Suppose then that 100,000 tonnes (100 million kilograms) were made into coins and bars and for illustration also that it replaces half the world's currencies (crypto taking over the balance.) Today's world money supply is about $100 trillion,* of which half is $50 trillion, so the exchange rate would be (50T/100M =) $500,000 per kg, or $500 per gram. Today's price is $60 a gram, which is why gold is such a good investment. Put another way, when governments fold, all fiat currencies will expire worthless; to which 2 milligrams of gold per dollar is close. It's comparable to those gold leaves that float in a bottle of Goldschläger. Hey, a $1 bill will have some use - as wallpaper.

Gold is heavy stuff (over 9 times the density of water) and a 30-gram coin (one ounce is about 31 grams) or two would be weighty in pocket or purse; however a couple would purchase goods that sell today for nearly $4,000. So there will be a need, obviously, for smaller coins. A 5-gram coin would be feasible, and would buy what $333 does today, but smaller coins might be too easy to lose - though the RusGov has minted a 1-gram gold coin stamped as 5,000 rubles.

The market will invent ways to overcome that inconvenience; one I visualize would be a plastic card with a read/write mag strip, and widespread availability of reverse ATMs: machines that accept gold coins and "write" their value on the card, which would then be used in retail purchases like a debit card today, and each transaction writes the depleted balance on the mag strip. The retailer accepting payment will recover gold from the firm operating the reverse ATM. Naturally, a small fee will be charged for each transaction.

That method wouldn't preclude storing gold coin in a bank and drawing on it with a debit card, but that does introduce a third party and the need to trust him.

Another idea for making gold convenient for small purchases is to produce sheets of it, with about the thickness of plain paper, perforate them and affix the result (each about the size of a postage stamp) to a waxy backing. These would be conveniently held in wallet or purse and the requisite payment made by peeling or tearing off one or more. I calculate that each stamp-size leaf would have a buying power equivalent to that of $1.50 today. Any gold-beaters or -rollers out there, please contact me via the "About" page.

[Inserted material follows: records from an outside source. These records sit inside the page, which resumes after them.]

# Simulated properties of CoSn4S2N2O12, polymorph S6 (part 1 of 3)

The nominal charges in CoSn4S2N2O12 are Co +2, Sn +4, S +6, N -3 and O -2. A structure search gave the polymorphs and their orderings their names. “The learned potential” is the interatomic potential of that search. PET-MAD and PET-OMat are open learned potentials, and are named wherever they're used. Our DFT code, like VASP, is a plane-wave DFT code. These logs supplement a report on the compound, whose other calculations supply the inputs that aren't derived here.

S6, an ordered state, as relaxed in r²SCAN+rVV10 with no U, in fractional coordinates:
P1; a 4.677, b 6.416, c 19.920, α 80.8, β 88.1, γ 90.0
Co 0.231 0.783 0.619
Co 0.231 0.322 0.619
Sn 0.643 0.374 0.977
Sn 0.161 0.182 0.856
Sn 0.667 0.493 0.738
Sn 0.124 0.069 0.101
Sn 0.638 0.873 0.979
Sn 0.161 0.686 0.856
Sn 0.673 0.997 0.730
Sn 0.124 0.556 0.101
S 0.937 0.053 0.618
S 0.806 0.227 0.273
S 0.737 0.585 0.553
S 0.588 0.764 0.198
N 0.149 0.137 0.463
N 0.965 0.147 0.430
N 0.454 0.593 0.382
N 0.454 0.764 0.383
O 0.346 0.336 0.055
O 0.836 0.100 0.024
O 0.441 0.144 0.934
O 0.381 0.454 0.817
O 0.453 0.275 0.697
O 0.892 0.227 0.775
O 0.554 0.772 0.553
O 0.453 0.752 0.697
O 0.959 0.030 0.283
O 0.433 0.969 0.176
O 0.836 0.602 0.024
O 0.947 0.289 0.149
O 0.441 0.647 0.934
O 0.945 0.412 0.900
O 0.943 0.912 0.900
O 0.381 0.956 0.812
O 0.962 0.611 0.502
O 0.892 0.722 0.775
O 0.555 0.399 0.553
O 0.908 0.550 0.624
O 0.959 0.413 0.283
O 0.433 0.582 0.176
O 0.313 0.836 0.055
O 0.877 0.790 0.146
Co has 3 O at 1.89–2.12 Å; Sn has 5 or 6 O at 1.99–2.18 Å; S has 0 to 4 O at 1.42–1.68 Å; N–N contacts of 1.10 Å.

So a range of alternative payment methods will be devised by the market, with trustworthy third parties helping as above for example, but always the agreed price will be a certain weight of gold, regardless of their national origin and the way the bars are decorated. The unit of "currency" will be the gram, or kilogram etc. The need for "exchange rates" will not arise.

 

* My estimate: "M-3" in the US is $25 trillion, and the US produces about ¼ of all the world's goods and services.